• **EXERCISE PROMPT**
Nothing is needed except the lines below that run from the one with "Pd 7.256 1.773 17.72" through the one with "Y 18.424 0 18.531", repeated exactly.

• **DATA TO EXAMINE**
Relaxed structures: Y5PdIn4

Films of Y5PdIn4 with (101) faces were cut to different thicknesses. Each has the bulk's composition, and bare surfaces. Indices refer to the conventional cell of the ordered crystal (P4/mmm). The in-plane lattice was held at the bulk's, and all atoms relaxed.

Y5PdIn4 (P4/mmm), relaxed in r2SCAN+D3(BJ):
{"group": "P4/mmm", "cell": {"a": 3.521, "c": 20.197}, "sites": [["In", "2h", 0.5, 0.5, 0.1039], ["In", "2h", 0.5, 0.5, 0.3112], ["Pd", "1d", 0.5, 0.5, 0.5], ["Y", "1a", 0, 0, 0], ["Y", "2g", 0, 0, 0.2083], ["Y", "2g", 0, 0, 0.4161]]}

The (101) surface of Y5PdIn4 (P4/mmm), 6.9 Å film, relaxed in r2SCAN:
20
Lattice="20.5897 0 0 0 3.5458 0 0 0 19.3201" pbc="T T F"
In 2.009 1.773 6.582
Y 11.557 0 6.939
Y 15.389 0 7.145
In 5.354 1.773 7.086
Y 20.326 0 8.049
Y 7.792 0 8.524
Pd 10.243 1.773 8.535
In 17.64 1.773 8.631
Y 3.33 0 8.816
In 13.24 1.773 8.976
In 5.517 1.773 10.344
Y 15.428 0 10.504
In 1.118 1.773 10.689
Y 10.965 0 10.796
Pd 8.515 1.773 10.785
Y 19.022 0 11.271
Y 3.368 0 12.176
In 13.404 1.773 12.234
Y 7.201 0 12.381
In 16.749 1.773 12.738

The (101) surface of Y5PdIn4 (P4/mmm), 6.9 Å film, relaxed in PBEsol:
20
Lattice="20.3355 0 0 0 3.5022 0 0 0 19.3201" pbc="T T F"
In 1.99 1.751 6.603
Y 11.437 0 6.953
In 5.29 1.751 7.099
Y 15.2 0 7.19
Y 20.066 0 8.073
Y 7.696 0 8.537
Pd 10.125 1.751 8.551
In 17.416 1.751 8.676
Y 3.289 0 8.814
In 13.074 1.751 8.991
In 5.452 1.751 10.329
Y 15.237 0 10.507
In 1.111 1.751 10.644
Y 10.83 0 10.783
Pd 8.401 1.751 10.77
Y 18.795 0 11.247
Y 3.326 0 12.13
In 13.236 1.751 12.221
Y 7.089 0 12.367
In 16.536 1.751 12.717

The (101) surface of Y5PdIn4 (P4/mmm), 10.3 Å film, relaxed in r2SCAN:
30
Lattice="20.5897 0 0 0 3.5458 0 0 0 22.7699" pbc="T T F"
In 1.113 1.773 6.463
In 5.818 1.773 6.944
Y 11.649 0 6.983
Y 15.563 0 7.606
Y 19.542 0 7.859
Y 3.346 0 7.999
Pd 10.31 1.773 8.586
Y 8.003 0 8.687
In 13.354 1.773 8.993
In 17.351 1.773 9.526
In 1.032 1.773 9.693
In 5.318 1.773 9.959
Y 11.164 0 10.658
Y 15.093 0 11.174
Y 19.368 0 11.385
Pd 9.074 1.773 11.385
Y 3.054 0 11.596
Y 6.983 0 12.112
In 12.83 1.773 12.811
In 17.115 1.773 13.077
In 0.797 1.773 13.244
In 4.793 1.773 13.777
Y 10.144 0 14.083
Pd 7.837 1.773 14.184
Y 14.801 0 14.771
Y 19.195 0 14.911
Y 2.584 0 15.164
Y 6.498 0 15.787
In 12.329 1.773 15.826
In 17.034 1.773 16.307

The (101) surface of Y5PdIn4 (P4/mmm), 10.3 Å film, relaxed in PBEsol:
30
Lattice="20.3355 0 0 0 3.5022 0 0 0 22.7699" pbc="T T F"
In 1.157 1.751 6.517
Y 11.511 0 6.991
In 5.732 1.751 6.992
Y 15.391 0 7.605
Y 19.319 0 7.904
Y 3.311 0 8.106
Pd 10.164 1.751 8.593
Y 7.886 0 8.764
In 13.206 1.751 8.98
In 17.148 1.751 9.528
In 1.023 1.751 9.742
In 5.248 1.751 10.014
Y 11.043 0 10.632
Y 14.908 0 11.142
Y 19.129 0 11.385
Pd 8.962 1.751 11.385
Y 3.015 0 11.628
Y 6.881 0 12.137
In 12.675 1.751 12.756
In 16.9 1.751 13.028
In 0.775 1.751 13.242
In 4.718 1.751 13.79
Y 10.038 0 14.006
Pd 7.759 1.751 14.177
Y 14.612 0 14.664
Y 18.939 0 14.866
Y 2.532 0 15.165
Y 6.412 0 15.779
In 12.192 1.751 15.777
In 16.766 1.751 16.253

The (101) surface of Y5PdIn4 (P4/mmm), 13.8 Å film, relaxed in r2SCAN:
40
Lattice="20.5897 0 0 0 3.5458 0 0 0 26.2197" pbc="T T F"
In 1.22 1.773 6.454
Y 11.673 0 6.879
In 5.818 1.773 7.165
Y 15.493 0 7.281
Y 19.541 0 7.689
Y 3.341 0 8.153
Pd 10.281 1.773 8.5
Y 7.975 0 8.878
In 13.42 1.773 8.881
In 17.293 1.773 9.208
In 0.9 1.773 9.656
In 5.29 1.773 10.231
Y 11.255 0 10.482
Y 15.153 0 11.017
Y 19.16 0 11.279
Y 2.837 0 11.632
Pd 9.251 1.773 11.568
Y 7.148 0 12.39
In 12.896 1.773 12.597
In 17 1.773 13.039
In 0.536 1.773 13.18
In 4.641 1.773 13.622
Y 10.389 0 13.83
Y 14.7 0 14.587
Pd 8.286 1.773 14.651
Y 18.967 0 14.941
Y 2.384 0 15.203
Y 6.282 0 15.738
In 12.246 1.773 15.989
In 16.637 1.773 16.563
In 0.243 1.773 17.011
Y 9.562 0 17.342
In 4.116 1.773 17.339
Pd 7.256 1.773 17.72
Y 14.196 0 18.067
Y 18.586 0 18.531
Y 2.044 0 18.938
In 11.718 1.773 19.054
Y 5.864 0 19.341
In 16.317 1.773 19.766

The (101) surface of Y5PdIn4 (P4/mmm), 13.8 Å film, relaxed in PBEsol:
40
Lattice="20.3355 0 0 0 3.5022 0 0 0 26.2197" pbc="T T F"
In 1.215 1.751 6.515
Y 11.667 0 6.957
Y 15.301 0 7.139
In 5.782 1.751 7.278
Y 19.232 0 7.689
Y 3.302 0 8.231
Pd 10.225 1.751 8.548
Y 7.935 0 9.005
In 13.434 1.751 8.953
In 16.974 1.751 9.156
In 0.82 1.751 9.661
In 5.233 1.751 10.315
Y 11.237 0 10.507
Y 15.044 0 11.135
Y 18.83 0 11.222
Pd 9.094 1.751 11.423
Y 2.756 0 11.595
Y 7.074 0 12.462
In 12.78 1.751 12.676
In 0.455 1.751 13.071
In 16.865 1.751 13.149
In 4.54 1.751 13.544
Y 10.247 0 13.758
Y 14.564 0 14.625
Pd 8.226 1.751 14.796
Y 18.826 0 14.997
Y 2.276 0 15.084
Y 6.083 0 15.713
In 12.087 1.751 15.904
In 16.5 1.751 16.559
In 0.346 1.751 17.064
Y 9.385 0 17.215
In 3.886 1.751 17.267
Pd 7.095 1.751 17.672
Y 14.018 0 17.989
Y 18.424 0 18.531
In 11.538 1.751 18.942
Y 2.019 0 19.081
Y 5.653 0 19.263
In 16.105 1.751 19.704

The (101) surface of Y5PdIn4 (P4/mmm), 13.8 Å film, relaxed in r2SCAN+D3(BJ):
40
Lattice="20.4967 0 0 0 3.5218 0 0 0 26.2197" pbc="T T F"
In 1.213 1.761 6.462
Y 11.677 0 6.904
Y 15.422 0 7.223
In 5.823 1.761 7.213
Y 19.418 0 7.673
Y 3.331 0 8.166
Pd 10.268 1.761 8.528
Y 7.965 0 8.941
In 13.424 1.761 8.919
In 17.179 1.761 9.193
In 0.868 1.761 9.643
In 5.269 1.761 10.267
Y 11.257 0 10.504
Y 15.115 0 11.067
Y 19.042 0 11.257
Pd 9.188 1.761 11.51
Y 2.799 0 11.61
Y 7.119 0 12.421
In 12.857 1.761 12.643
In 0.506 1.761 13.138
In 16.952 1.761 13.082
In 4.601 1.761 13.576
Y 10.338 0 13.799
Y 14.658 0 14.61
Pd 8.269 1.761 14.709
Y 18.913 0 14.963
Y 2.343 0 15.153
Y 6.2 0 15.716
In 12.189 1.761 15.952
In 16.59 1.761 16.577
In 0.279 1.761 17.027
Y 9.492 0 17.278
In 4.034 1.761 17.301
Pd 7.19 1.761 17.691
Y 14.126 0 18.053
Y 18.536 0 18.546
Y 2.035 0 18.997
In 11.635 1.761 19.006
Y 5.78 0 19.315
In 16.245 1.761 19.758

• **REPLY**
Pd 7.256 1.773 17.72
Y 14.196 0 18.067
Y 18.586 0 18.531
Y 2.044 0 18.938
In 11.718 1.773 19.054
Y 5.864 0 19.341
In 16.317 1.773 19.766

The (101) surface of Y5PdIn4 (P4/mmm), 13.8 Å film, relaxed in PBEsol:
40
Lattice="20.3355 0 0 0 3.5022 0 0 0 26.2197" pbc="T T F"
In 1.215 1.751 6.515
Y 11.667 0 6.957
Y 15.301 0 7.139
In 5.782 1.751 7.278
Y 19.232 0 7.689
Y 3.302 0 8.231
Pd 10.225 1.751 8.548
Y 7.935 0 9.005
In 13.434 1.751 8.953
In 16.974 1.751 9.156
In 0.82 1.751 9.661
In 5.233 1.751 10.315
Y 11.237 0 10.507
Y 15.044 0 11.135
Y 18.83 0 11.222
Pd 9.094 1.751 11.423
Y 2.756 0 11.595
Y 7.074 0 12.462
In 12.78 1.751 12.676
In 0.455 1.751 13.071
In 16.865 1.751 13.149
In 4.54 1.751 13.544
Y 10.247 0 13.758
Y 14.564 0 14.625
Pd 8.226 1.751 14.796
Y 18.826 0 14.997
Y 2.276 0 15.084
Y 6.083 0 15.713
In 12.087 1.751 15.904
In 16.5 1.751 16.559
In 0.346 1.751 17.064
Y 9.385 0 17.215
In 3.886 1.751 17.267
Pd 7.095 1.751 17.672
Y 14.018 0 17.989
Y 18.424 0 18.531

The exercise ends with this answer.